◆ **What is being asked**
All entries below are to be duplicated verbatim.
START Data under study
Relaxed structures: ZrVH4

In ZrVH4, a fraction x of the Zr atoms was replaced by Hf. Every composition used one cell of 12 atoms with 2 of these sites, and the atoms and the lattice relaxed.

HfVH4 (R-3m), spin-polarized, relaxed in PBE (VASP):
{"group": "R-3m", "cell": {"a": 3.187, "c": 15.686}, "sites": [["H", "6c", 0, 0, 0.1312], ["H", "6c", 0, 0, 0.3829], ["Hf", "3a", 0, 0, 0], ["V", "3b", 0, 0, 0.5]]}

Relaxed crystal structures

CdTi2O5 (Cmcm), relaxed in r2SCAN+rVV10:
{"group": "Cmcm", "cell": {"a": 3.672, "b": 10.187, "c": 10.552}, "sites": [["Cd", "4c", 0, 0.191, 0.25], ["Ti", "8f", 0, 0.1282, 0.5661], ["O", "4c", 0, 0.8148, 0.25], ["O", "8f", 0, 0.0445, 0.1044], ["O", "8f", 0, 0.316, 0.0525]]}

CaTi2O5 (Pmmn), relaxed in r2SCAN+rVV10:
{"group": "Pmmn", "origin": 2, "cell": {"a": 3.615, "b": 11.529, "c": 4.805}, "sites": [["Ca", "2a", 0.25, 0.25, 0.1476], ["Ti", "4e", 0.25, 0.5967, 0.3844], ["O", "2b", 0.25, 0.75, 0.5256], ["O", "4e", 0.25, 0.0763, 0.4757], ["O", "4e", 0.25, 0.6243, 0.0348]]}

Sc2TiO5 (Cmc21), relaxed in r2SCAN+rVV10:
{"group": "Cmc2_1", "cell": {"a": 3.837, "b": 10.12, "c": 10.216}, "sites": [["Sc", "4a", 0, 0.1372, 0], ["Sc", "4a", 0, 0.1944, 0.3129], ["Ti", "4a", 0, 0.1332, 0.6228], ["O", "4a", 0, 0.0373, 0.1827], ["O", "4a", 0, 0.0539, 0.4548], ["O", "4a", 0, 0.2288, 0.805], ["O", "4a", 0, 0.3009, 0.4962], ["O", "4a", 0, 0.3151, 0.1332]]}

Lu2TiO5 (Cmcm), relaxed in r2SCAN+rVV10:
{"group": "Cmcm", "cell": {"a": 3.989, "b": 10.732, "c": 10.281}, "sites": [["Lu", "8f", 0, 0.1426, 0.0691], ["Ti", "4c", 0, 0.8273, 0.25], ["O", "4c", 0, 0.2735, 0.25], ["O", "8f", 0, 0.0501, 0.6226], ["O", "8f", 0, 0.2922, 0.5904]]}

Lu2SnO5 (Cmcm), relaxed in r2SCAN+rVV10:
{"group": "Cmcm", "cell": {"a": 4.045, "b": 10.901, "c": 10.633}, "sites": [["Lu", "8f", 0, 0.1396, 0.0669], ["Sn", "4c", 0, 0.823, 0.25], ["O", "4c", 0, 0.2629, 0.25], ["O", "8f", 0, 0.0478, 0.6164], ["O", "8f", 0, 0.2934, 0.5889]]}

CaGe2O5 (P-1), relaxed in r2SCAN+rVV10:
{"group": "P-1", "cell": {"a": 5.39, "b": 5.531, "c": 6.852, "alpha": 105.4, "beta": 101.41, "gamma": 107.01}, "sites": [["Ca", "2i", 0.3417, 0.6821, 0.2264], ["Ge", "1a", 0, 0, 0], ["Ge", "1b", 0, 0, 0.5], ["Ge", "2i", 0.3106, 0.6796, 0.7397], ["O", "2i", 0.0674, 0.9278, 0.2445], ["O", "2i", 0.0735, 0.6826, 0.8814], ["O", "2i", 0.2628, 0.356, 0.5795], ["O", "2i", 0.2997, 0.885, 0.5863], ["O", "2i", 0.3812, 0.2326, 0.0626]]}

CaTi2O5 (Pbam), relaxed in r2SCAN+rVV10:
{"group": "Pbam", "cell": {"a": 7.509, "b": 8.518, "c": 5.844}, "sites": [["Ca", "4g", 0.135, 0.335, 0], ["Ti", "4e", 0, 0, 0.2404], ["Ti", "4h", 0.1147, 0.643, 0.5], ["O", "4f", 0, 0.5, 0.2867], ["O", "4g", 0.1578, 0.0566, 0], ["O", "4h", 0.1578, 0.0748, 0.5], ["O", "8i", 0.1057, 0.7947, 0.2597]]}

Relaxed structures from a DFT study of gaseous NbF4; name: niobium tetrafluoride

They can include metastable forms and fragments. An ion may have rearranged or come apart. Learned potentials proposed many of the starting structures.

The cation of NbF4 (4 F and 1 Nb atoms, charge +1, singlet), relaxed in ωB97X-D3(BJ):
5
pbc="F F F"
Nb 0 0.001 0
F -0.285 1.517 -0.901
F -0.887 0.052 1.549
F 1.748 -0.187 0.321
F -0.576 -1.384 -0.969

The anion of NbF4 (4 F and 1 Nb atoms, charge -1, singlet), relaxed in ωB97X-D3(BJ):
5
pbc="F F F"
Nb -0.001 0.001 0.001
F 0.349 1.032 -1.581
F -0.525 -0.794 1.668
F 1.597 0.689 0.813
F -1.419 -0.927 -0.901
END Data under study
◆ **Task output**
Relaxed structures: ZrVH4

In ZrVH4, a fraction x of the Zr atoms was replaced by Hf. Every composition used one cell of 12 atoms with 2 of these sites, and the atoms and the lattice relaxed.

HfVH4 (R-3m), spin-polarized, relaxed in PBE (VASP):
{"group": "R-3m", "cell": {"a": 3.187, "c": 15.686}, "sites": [["H", "6c", 0, 0, 0.1312], ["H", "6c", 0, 0, 0.3829], ["Hf", "3a", 0, 0, 0], ["V", "3b", 0, 0, 0.5]]}

Relaxed crystal structures

CdTi2O5 (Cmcm), relaxed in r2SCAN+rVV10:
{"group": "Cmcm", "cell": {"a": 3.672, "b": 10.187, "c": 10.552}, "sites": [["Cd", "4c", 0, 0.191, 0.25], ["Ti", "8f", 0, 0.1282, 0.5661], ["O", "4c", 0, 0.8148, 0.25], ["O", "8f", 0, 0.0445, 0.1044], ["O", "8f", 0, 0.316, 0.0525]]}

CaTi2O5 (Pmmn), relaxed in r2SCAN+rVV10:
{"group": "Pmmn", "origin": 2, "cell": {"a": 3.615, "b": 11.529, "c": 4.805}, "sites": [["Ca", "2a", 0.25, 0.25, 0.1476], ["Ti", "4e", 0.25, 0.5967, 0.3844], ["O", "2b", 0.25, 0.75, 0.5256], ["O", "4e", 0.25, 0.0763, 0.4757], ["O", "4e", 0.25, 0.6243, 0.0348]]}

Sc2TiO5 (Cmc21), relaxed in r2SCAN+rVV10:
{"group": "Cmc2_1", "cell": {"a": 3.837, "b": 10.12, "c": 10.216}, "sites": [["Sc", "4a", 0, 0.1372, 0], ["Sc", "4a", 0, 0.1944, 0.3129], ["Ti", "4a", 0, 0.1332, 0.6228], ["O", "4a", 0, 0.0373, 0.1827], ["O", "4a", 0, 0.0539, 0.4548], ["O", "4a", 0, 0.2288, 0.805], ["O", "4a", 0, 0.3009, 0.4962], ["O", "4a", 0, 0.3151, 0.1332]]}

Lu2TiO5 (Cmcm), relaxed in r2SCAN+rVV10:
{"group": "Cmcm", "cell": {"a": 3.989, "b": 10.732, "c": 10.281}, "sites": [["Lu", "8f", 0, 0.1426, 0.0691], ["Ti", "4c", 0, 0.8273, 0.25], ["O", "4c", 0, 0.2735, 0.25], ["O", "8f", 0, 0.0501, 0.6226], ["O", "8f", 0, 0.2922, 0.5904]]}

Lu2SnO5 (Cmcm), relaxed in r2SCAN+rVV10:
{"group": "Cmcm", "cell": {"a": 4.045, "b": 10.901, "c": 10.633}, "sites": [["Lu", "8f", 0, 0.1396, 0.0669], ["Sn", "4c", 0, 0.823, 0.25], ["O", "4c", 0, 0.2629, 0.25], ["O", "8f", 0, 0.0478, 0.6164], ["O", "8f", 0, 0.2934, 0.5889]]}

CaGe2O5 (P-1), relaxed in r2SCAN+rVV10:
{"group": "P-1", "cell": {"a": 5.39, "b": 5.531, "c": 6.852, "alpha": 105.4, "beta": 101.41, "gamma": 107.01}, "sites": [["Ca", "2i", 0.3417, 0.6821, 0.2264], ["Ge", "1a", 0, 0, 0], ["Ge", "1b", 0, 0, 0.5], ["Ge", "2i", 0.3106, 0.6796, 0.7397], ["O", "2i", 0.0674, 0.9278, 0.2445], ["O", "2i", 0.0735, 0.6826, 0.8814], ["O", "2i", 0.2628, 0.356, 0.5795], ["O", "2i", 0.2997, 0.885, 0.5863], ["O", "2i", 0.3812, 0.2326, 0.0626]]}

CaTi2O5 (Pbam), relaxed in r2SCAN+rVV10:
{"group": "Pbam", "cell": {"a": 7.509, "b": 8.518, "c": 5.844}, "sites": [["Ca", "4g", 0.135, 0.335, 0], ["Ti", "4e", 0, 0, 0.2404], ["Ti", "4h", 0.1147, 0.643, 0.5], ["O", "4f", 0, 0.5, 0.2867], ["O", "4g", 0.1578, 0.0566, 0], ["O", "4h", 0.1578, 0.0748, 0.5], ["O", "8i", 0.1057, 0.7947, 0.2597]]}

Relaxed structures from a DFT study of gaseous NbF4; name: niobium tetrafluoride

They can include metastable forms and fragments. An ion may have rearranged or come apart. Learned potentials proposed many of the starting structures.

The cation of NbF4 (4 F and 1 Nb atoms, charge +1, singlet), relaxed in ωB97X-D3(BJ):
5
pbc="F F F"
Nb 0 0.001 0
F -0.285 1.517 -0.901
F -0.887 0.052 1.549
F 1.748 -0.187 0.321
F -0.576 -1.384 -0.969

The anion of NbF4 (4 F and 1 Nb atoms, charge -1, singlet), relaxed in ωB97X-D3(BJ):
5
pbc="F F F"
Nb -0.001 0.001 0.001
F 0.349 1.032 -1.581
F -0.525 -0.794 1.668
F 1.597 0.689 0.813
F -1.419 -0.927 -0.901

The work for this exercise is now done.